Stephen Harper’s knack for upsetting his international colleagues has not gone unnoticed. Four former Canadian prime ministers have openly panned the Harper government’s foreign policy, including two Progressive Conservatives, Joe Clark and Kim Campbell. All of them saw more deeply into the consequences of poorly-thought-out foreign policy than Harper or his foreign ministers.

Walking away from the drought convention, for example, was only part of a profoundly more important story: the decision to shift the country’s diplomatic and development efforts from Africa to South America. Interestingly, the shift was made just at the time Ottawa was negotiating free-trade deals in South America. A lot of critics, including Paul Heinbecker, saw such a diplomatic realignment as both a short- and long-term disaster in the making. “Leaving Africa is a monumental mistake for Canada,” says Heinbecker. “It is no longer the basket case of the planet. Huge strides are being taken there, including education for women and girls on an unprecedented scale. This place is going to be a planetary powerhouse. It will become the world’s most populous place. And we will be dealt out.”

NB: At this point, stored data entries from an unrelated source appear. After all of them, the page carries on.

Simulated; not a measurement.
{"formula": "Y2Co17", "space_group": "R-3m", "property": "surface energy and work function", "of": {"face": "(0 1 -1 2)", "terminations": ["2 Co, with YCo at 0.86 Å beneath it as cut", "YCo, with 2 Co at 0.11 Å beneath it as cut"]}, "method": {"name": "r²SCAN on a slab", "program": "dft", "known_error": "In our r²SCAN tests on four faces of Fe and Ni, work functions were 0.25 to 1.0 eV too low, and Fe's mean surface energy matched measurement; other magnets' are untested."}, "notes": ["The slab was started in the crystal's magnetic order, and no other was tried at the face.", "The surface stress is rough: in our test on one face of a metal, it went from 0.8 to 1.9 N/m with the mesh and the thickness.", "The moments are sizes, for each element's outermost atoms, however deep those lie. Each is within a sphere whose radius is about 0.4 of its atom's shortest bond, so a change in that bond at the face changes the value by that alone.", "The cut breaks 38.7 Co–Co (2.37 to 2.57 Å) and 27.1 Y–Co (2.95 to 3.21 Å) bonds per nm², for the two new faces together.", "The slab's two sides differ, so its energy and stress are their means, and any pair of numbers is in the order of the terminations.", "The slab is bare and stoichiometric. A learned potential (PET-OMat) chose its cut and starting positions, from which r²SCAN relaxed it, with its middle held. A reconstruction may have been missed, and no other thickness was tried.", "The remaining notes are on the crystal's structure and ground state.", "r²SCAN can give a metal moments that are too large, or that the real one lacks, and can choose the wrong order."], "values": {"mean_surface_energy_J_per_m2": 2.22, "work_function_eV": [3.91, 3.92], "mean_tensile_surface_stress_averaged_over_directions_N_per_m": 1.4, "outer_atoms_move_out_from_slab_middle_A": [{"Co": -0.05}, {"Co": -0.3, "Y": -0.05}], "moment_within_spheres_of_topmost_atoms_μB": [{"Co": 2.08}, {"Co": 1.92}], "their_moment_within_spheres_in_the_crystal_μB": [{"Co": 1.9}, {"Co": 1.88}]}, "structure": {"cell": {"a": 8.266, "c": 12.099}, "sites": [["Y", "6c", 0, 0, 0.3437], ["Co", "6c", 0, 0, 0.0943], ["Co", "9d", 0.5, 0, 0.5], ["Co", "18f", 0.2904, 0, 0], ["Co", "18h", 0.1653, 0.8347, 0.1774]], "relaxed_in": "r²SCAN", "starting_structure": "a calculated one from the Materials Project", "slab": {"atoms": 57, "thickness_A": 13.9, "surface_cell": {"a": 6.25, "b": 8.27, "gamma": 90.0}}}, "ground_state": {"method": "r²SCAN", "program": "dft", "energy_above_hull_meV_per_atom": 0, "magnetic_order": "ferromagnetic"}, "notes_on_the_results": {"notes": ["Another cut of this face gives 2.24 J/m²."]}, "run_times": {"this_property": ["The learned potential PET-OMat, first guess at the structure, which DFT may not use (19 atoms): 8 s on 4 vCPUs (Intel Xeon).", "The learned potential PET-OMat, screening and relaxations of candidate slabs, 3 runs (at most 96 atoms): from 56 s (1 face) to 4.7 min (12 faces) on 16 vCPUs, summing to 6.6 min.", "r²SCAN relaxation in a fixed cell, 2 runs (spin-polarised, cell with vacuum): 2.6 min (38 atoms, 36 k-points, 6 steps) and 7.4 min (57 atoms, 30 k-points, 5 steps) on 16 vCPUs.", "r²SCAN relaxation in a fixed cell (76 atoms, 18 k-points, spin-polarised, cell with vacuum, 6 steps): 14 s on one H100 GPU.", "r²SCAN single point, 3 runs (spin-polarised): from 7 s (19 atoms, 891 k-points) to 10 s (38 atoms, 81 k-points, cell with vacuum) on one H100 GPU, summing to 26 s.", "r²SCAN single point, 4 runs (spin-polarised): from 3.8 min (19 atoms, 945 k-points) to 9.2 min (38 atoms, 495 k-points) on 16 vCPUs, summing to 25 min.", "r²SCAN relaxation in a fixed cell, 3 runs (57 atoms, spin-polarised, cell with vacuum): from 3.1 min (24 k-points, 6 steps) to 10 min (24 k-points, 8 steps) on 16 vCPUs, summing to 21 min.", "r²SCAN single point, 3 runs (57 atoms, spin-polarised, cell with vacuum): from 6.9 min (63 k-points) to 12 min (54 k-points) on 16 vCPUs (Intel Xeon), summing to 28 min.", "Together these used 24 vCPU-hours and 40 s of an H100.", "These runs were for 6 cuts of its faces together."]}}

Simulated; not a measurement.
{"material": "amorphous Si₄₈B₂₇N₂₅ at 2.576 g/cm³", "nominal_atomic_percent": {"B": 27.0, "N": 25.0, "Si": 48.0}, "how_its_cells_were_made": "Learned potentials (NEPs) cooled 6 melts of about 100 atoms (starting temperature 3300 to 3600 K) at 7.4 to 120 K/ps, at the stated density. Of several coolings of each, the amorphous one of lowest energy was annealed by the learned potential PET-MAD. The amorphous ones were 5 from NEP89. VASP, in r²SCAN+rVV10 without spin, then relaxed each glass's atoms at 0 K. Springs hindered gas molecules from forming while it was hot. The density is an input. So fast a quench leaves far more dangling bonds than a real film has, and the composition may really crystallise or unmix.", "remarks": ["Some of these results are doubtful; see the notes after them."], "cell": "Number 3 of 5. One cell's values scatter about the glass's.", "atoms_in_the_cell": {"B": 27, "N": 25, "Si": 48}, "structure": {"method": "A learned potential's quench, last relaxed in r²SCAN+rVV10 by our DFT code.", "cubic_cell_side_angstrom": 10.866, "positions_angstrom": {"B": [[2.7, 1.76, 10.05], [8.74, 3.02, 10.03], [2.37, 1.25, 2.79], [9.53, 6.41, 8.24], [10.42, 2.39, 10.07], [6.39, 9.64, 5.22], [5.47, 1.67, 3.62], [10.56, 9.42, 2.71], [5.69, 9.84, 9.94], [6.54, 1.08, 2.39], [5.42, 6.48, 1.48], [6.1, 8.13, 4.58], [4.27, 2.23, 9.33], [4.6, 9.59, 4.81], [9.74, 3.24, 0.6], [4.08, 5.55, 2.25], [1.09, 5.76, 6.15], [5.16, 10.66, 0.43], [7.57, 0.54, 10.77], [8.12, 9.36, 9.12], [10.03, 5.76, 0.56], [8.37, 10.66, 6.86], [4.05, 10.03, 1.52], [10.74, 10.13, 5.97], [9.61, 1.53, 5.48], [7.97, 5.1, 3.32], [8.7, 4.6, 0.11]], "N": [[10.71, 8.72, 6.37], [7.84, 0.96, 2.99], [1.1, 10.63, 5.28], [8.75, 0.06, 0.65], [7.13, 10.44, 9.59], [9.7, 8.57, 1.94], [7.03, 8.79, 1.61], [6.23, 0.81, 0.87], [3.92, 4.11, 2.57], [6.04, 3.53, 0.91], [0.28, 6.81, 3.3], [9.14, 4.38, 3.88], [9.67, 0.23, 6.16], [1.01, 4.1, 3.19], [8.64, 8.49, 10.16], [9.85, 2.52, 1.86], [10.46, 10.8, 2.85], [7.59, 1.98, 9.91], [7.26, 10.66, 5.6], [8.46, 9.39, 7.73], [8.33, 2.34, 5.58], [7.39, 5.3, 5.8], [6.59, 4.51, 3.44], [10.57, 2.01, 4.5], [8.16, 6.45, 2.9]], "Si": [[2.65, 0.64, 0.91], [1.1, 5.56, 4.16], [1.25, 8.26, 3.18], [0.78, 0.74, 3.86], [2.78, 2.72, 5.48], [4.76, 6.85, 5.48], [2.48, 8.72, 1.24], [7.38, 7.1, 5.99], [0.42, 3.2, 8.28], [8.51, 9.2, 0.87], [8.31, 4.95, 8.93], [3.41, 6.69, 0.75], [10.34, 3.29, 3.33], [2.53, 3.18, 3.21], [3.96, 4.16, 8.69], [0.95, 8.88, 10.29], [5.71, 7.18, 7.64], [2.9, 8.49, 5.01], [6.0, 5.27, 8.91], [2.42, 8.13, 8.62], [4.58, 9.03, 8.5], [5.24, 1.57, 7.58], [9.94, 7.26, 9.98], [3.22, 6.42, 3.78], [5.93, 4.75, 5.03], [9.27, 0.89, 2.06], [7.33, 0.94, 8.32], [5.53, 3.43, 2.57], [1.13, 5.39, 0.25], [1.33, 3.2, 10.52], [1.32, 7.74, 6.57], [5.52, 8.56, 0.74], [2.3, 4.37, 7.0], [0.59, 0.45, 10.23], [1.56, 1.23, 8.3], [10.31, 4.93, 7.06], [9.76, 6.82, 2.25], [8.68, 4.1, 5.56], [2.34, 0.54, 6.24], [5.06, 2.63, 5.47], [4.38, 10.42, 6.66], [6.62, 5.13, 0.39], [7.27, 1.27, 4.63], [5.88, 2.28, 10.64], [4.1, 0.13, 3.31], [6.75, 7.5, 2.76], [2.76, 6.01, 9.56], [9.24, 7.99, 7.03]]}}, "density": {"method": "It's an input.", "g_per_cm3": 2.58}, "pressure": {"method": "The static pressure at that density, in r²SCAN+rVV10 by our DFT code.", "known_error": "It was within 1.5 GPa of VASP's in 19 films. It depends on the quench, and isn't a prediction of a deposited film's stress.", "gpa": -1.7}, "thermal_conductivity": {"method": "Calculated by the harmonic theory of Allen and Feldman, in r²SCAN+rVV10 without spin, by our plane-wave PAW DFT code. That relaxed the cell's atoms again at its volume, to 0.003 eV/Å, and found its force constants by perturbation theory, at 500 eV and the k-point (¼, ¼, ¼). They were interpolated to 4×4×4 wavevectors. The long-ranged forces of the Born charges are left out in this cell, where the filled and empty levels at that k-point, which may be a defect's, lie within 0.5 eV, and the levels there are smeared by 0.05 eV. A mode's diffusivity sums its couplings to the others by the heat flux, and we gave that sum's delta function a Gaussian's standard deviation of 1.5 meV, which is four spacings of the lower half of the modes. The modes have Bose–Einstein statistics, and the structure is frozen at every temperature. Anharmonicity, the long free paths of sound waves, any electrons' heat and a film's interfaces are left out.", "known_error": "It failed its check, and can read far too low. For 17 films of silicon nitride, silicon and carbon at room temperature, it gave a median 0.7 of the measured value, and 0.4 to 1.0 for eight in ten. It told them apart no better than one constant does. Hydrogenated silicon came out at a third of the measured value, and a bulk diamond-like carbon at under a tenth. Three carbon films read 0.8 to 1.5 at room temperature, and 0.4 to 0.9 at 100 K.", "cautions": ["Some of these results are doubtful; see the notes after them."], "at_300_k_w_per_m_k": 0.915, "along_x_y_and_z_at_300_k_w_per_m_k": [0.882, 0.978, 0.886], "by_temperature_w_per_m_k": {"100 K": 0.434, "150 K": 0.634, "200 K": 0.767, "250 K": 0.855, "300 K": 0.915, "400 K": 0.987, "500 K": 1.03, "600 K": 1.05}, "notes_on_the_results": {"cautions": ["In this cell, halving or doubling the Gaussian changes the value at 100 K by 13%."]}}, "notes_on_the_results": {"remarks": ["1 of the 6 melts ended with crystallites or stacked layers, and is left out."]}, "run_times": ["r²SCAN+rVV10 relaxation, perturbation theory and Allen–Feldman sums in our DFT code (100 atoms): 575 s on 16 vCPUs (AMD EPYC)."]}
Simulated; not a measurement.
{"formula": "Pb2Nb2O3(SeO3)4", "space_group": "C2/c", "property": "relaxed structure and ground state", "method": {"name": "LAK", "program": "VASP 6.6.1", "in_general": "The crystal is relaxed with density functional theory in VASP, a plane-wave PAW code, using LAK, a meta-GGA functional, with spin. DFT starts from a learned potential's guess (PET-MAD or PET-OMat) where that lies near the starting structure, and from the starting structure too where the guess goes far. A few collinear magnetic orders are tried wherever a moment survives, and the relaxation keeps the starting symmetry unless such an order lowers it. All this is at 0 K, for perfectly ordered crystals, without zero-point energy, spin–orbit coupling, a Hubbard U or long-range dispersion forces. VASP gives the energies, forces and stresses, and our own optimiser moves the atoms and the cell, with the stress corrected for the finite cutoff.", "caveats": ["Spin–orbit coupling, which is left out, may narrow this gap. In our tests on 186 insulators with lead, pooled over methods from PBE and r²SCAN to hybrids and G₀W₀, it took 0.3 eV off the gap in the median, and up to 1.4."]}, "values": {"volume_Å3_per_atom": 16.13, "density_g_per_cm3": 5.18, "formation_energy_eV_per_atom": -1.659, "band_gap_eV": 3.14, "least_direct_gap_eV": 3.16, "magnetic_order": "none"}, "structure": {"cell": {"a": 26.774, "b": 7.112, "c": 7.817, "beta": 94.59}, "sites": [["Pb", "8f", 0.2022, 0.1108, 0.3126], ["Nb", "8f", 0.0708, 0.49, 0.233], ["Se", "8f", 0.0784, 0.0762, 0.5136], ["Se", "8f", 0.1887, 0.3919, 0.936], ["O", "4e", 0, 0.4961, 0.25], ["O", "8f", 0.0745, 0.2303, 0.686], ["O", "8f", 0.0752, 0.2227, 0.3367], ["O", "8f", 0.0745, 0.4219, 0.0159], ["O", "8f", 0.1391, 0.0186, 0.5308], ["O", "8f", 0.1482, 0.4936, 0.2871], ["O", "8f", 0.2165, 0.2362, 0.8109], ["O", "8f", 0.2341, 0.4385, 0.4499]], "relaxed_in": "LAK", "starting_structure": "a measured one from the Crystallography Open Database", "before_relaxation": {"space_group": "C2/c", "cell": {"a": 26.493, "b": 7.001, "c": 7.686, "beta": 94.5}, "sites": [["Pb", "8f", 0.2024, 0.1119, 0.3125], ["Nb", "8f", 0.071, 0.4913, 0.2371], ["Se", "8f", 0.0787, 0.0733, 0.5139], ["Se", "8f", 0.1888, 0.391, 0.938], ["O", "4e", 0, 0.4969, 0.25], ["O", "8f", 0.074, 0.2281, 0.6875], ["O", "8f", 0.0751, 0.2215, 0.3364], ["O", "8f", 0.0747, 0.4265, 0.0152], ["O", "8f", 0.1396, 0.0171, 0.532], ["O", "8f", 0.1481, 0.4935, 0.2856], ["O", "8f", 0.2171, 0.2339, 0.8131], ["O", "8f", 0.2345, 0.4374, 0.4517]]}}, "measured": ["Measured at an unlisted temperature: a = 26.493 Å, b = 7.001 Å, c = 7.686 Å and β = 94.50° (Li et al., Inorganic Chemistry, 2010; COD 4315915). The relaxed volume is 4.4% larger. In the measured cell, the relaxed fractional coordinates put every atom within 0.04 Å of its measured place."], "notes_on_the_results": {"notes": ["Relaxed Pb₂Nb₂O₃(SeO₃)₄: space group C2/c, 46 atoms in the primitive cell, 16.13 Å³ per atom, 5.18 g/cm³", "Neighbours: Pb has 6 O at 2.44 to 2.82 Å [2 more O at 3.03 to 3.08 Å]. Nb has 6 O at 1.78 to 2.29 Å [NbO₆ octahedron, uneven bonds, angles 81 to 102°]. Se1 and Se2 have 3 O at 1.67 to 1.75 Å [SeO₃ trigonal pyramid]. O1 has 2 Nb at 1.91 Å (177° apart). O2, O3 and O6 have 1 Se at 1.73 to 1.75 Å and 1 Nb at 2.03 to 2.08 Å (Se–O–Nb 135 to 150°). O4 has 2 Nb at 1.78 and 2.29 Å (148° apart). O5, O7 and O8 have 1 Se at 1.67 to 1.71 Å and 2 Pb at 2.44 to 2.82 Å. The shortest Nb–Nb distance is 3.82 Å.", "Formation energy: −1.659 eV per atom, from fcc Pb (space group Fm-3m), bcc Nb (space group Im-3m), trigonal Se (space group P3_121) and O₂ molecules.", "Magnetism: no moments survive from a start with parallel spins.", "Band gap (LAK): 3.14 eV, indirect, from a point near k = (0.5, 0.39, −0.11) to a point near k = (0.1, 0.18, 0.02). At their nearest, the two edges' k-points lie 0.23 Å⁻¹ apart. The least direct gap is 3.16 eV, at a point near k = (0, 0.27, 0). Spin–orbit coupling, which is left out, may narrow this gap. In our tests on 186 insulators with lead, pooled over methods from PBE and r²SCAN to hybrids and G₀W₀, it took 0.3 eV off the gap in the median, and up to 1.4. Here k is in the reciprocal axes of the conventional cell."]}, "run_times": {"this_calculation": ["The learned potential PET-MAD, first guess at the structure, which DFT may not use (46 atoms): 17 s on 4 vCPUs (AMD EPYC).", "VASP, LAK single point, 2 runs (46 atoms): 6.0 min (9 k-points, spin-polarised, light settings) and 20 min (36 k-points) on 16 vCPUs.", "The learned potential PET-OMat, finite-difference Hessian to precondition DFT's relaxation (46 atoms): 16 s on 4 vCPUs (AMD EPYC).", "VASP, LAK relaxation (46 atoms, 9 k-points, 7 steps): 30 min on 16 vCPUs (AMD EPYC).", "VASP, LAK single point with band energies (46 atoms, 15 k-points, bands at 102 k-points): 70 min on 16 vCPUs (AMD EPYC).", "Together these used 34 vCPU-hours."]}}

It was an analysis I had heard before. Former prime minister Paul Martin told me that he found it morally and economically irresponsible to pull back from engagement with Africa as the Harper government was doing. It was undeniably true that Africa
would have the largest agglomeration of people on the planet by 2050—a continental population estimated at two billion. Martin also believed that the world has a big stake in the outcomes of national experiments in North and Sub-Saharan Africa. If countries like Canada don’t engage in the battle to close the gap between great wealth and crushing poverty in places like the Democratic Republic of the Congo, the result will be heavily armed, failed states foisting junta-governance on their own peoples and presenting a threat to global peace. Martin was appalled.

“The Harper government’s African policy is incomprehensible,” he told me, “. . . they walked away from decades of Canadian governments building a bridgehead to Africa. . . . Throughout Canada’s history, governments of differing political stripes have succeeded each other. The tendency has been to build on the successes of previous governments.” Martin believes that in the case of Africa, the Harper government has abandoned the constructive policies of both the Liberal and Progressive Conservative governments before them. “The Canadian perspective has always believed it can be a player in fostering social justice and economic development. That has been Canadian policy since the time of my father, Paul Martin Senior,” said Martin. “Now Stephen Harper says we’ve paid enough attention to Africa and it’s time to shift Canada’s focus to South America. Why does he think the two are mutually exclusive? Canada has always been involved in both Africa and Latin America, and so we should be. Now the Conservatives have marginalized Canada’s reputation in both.”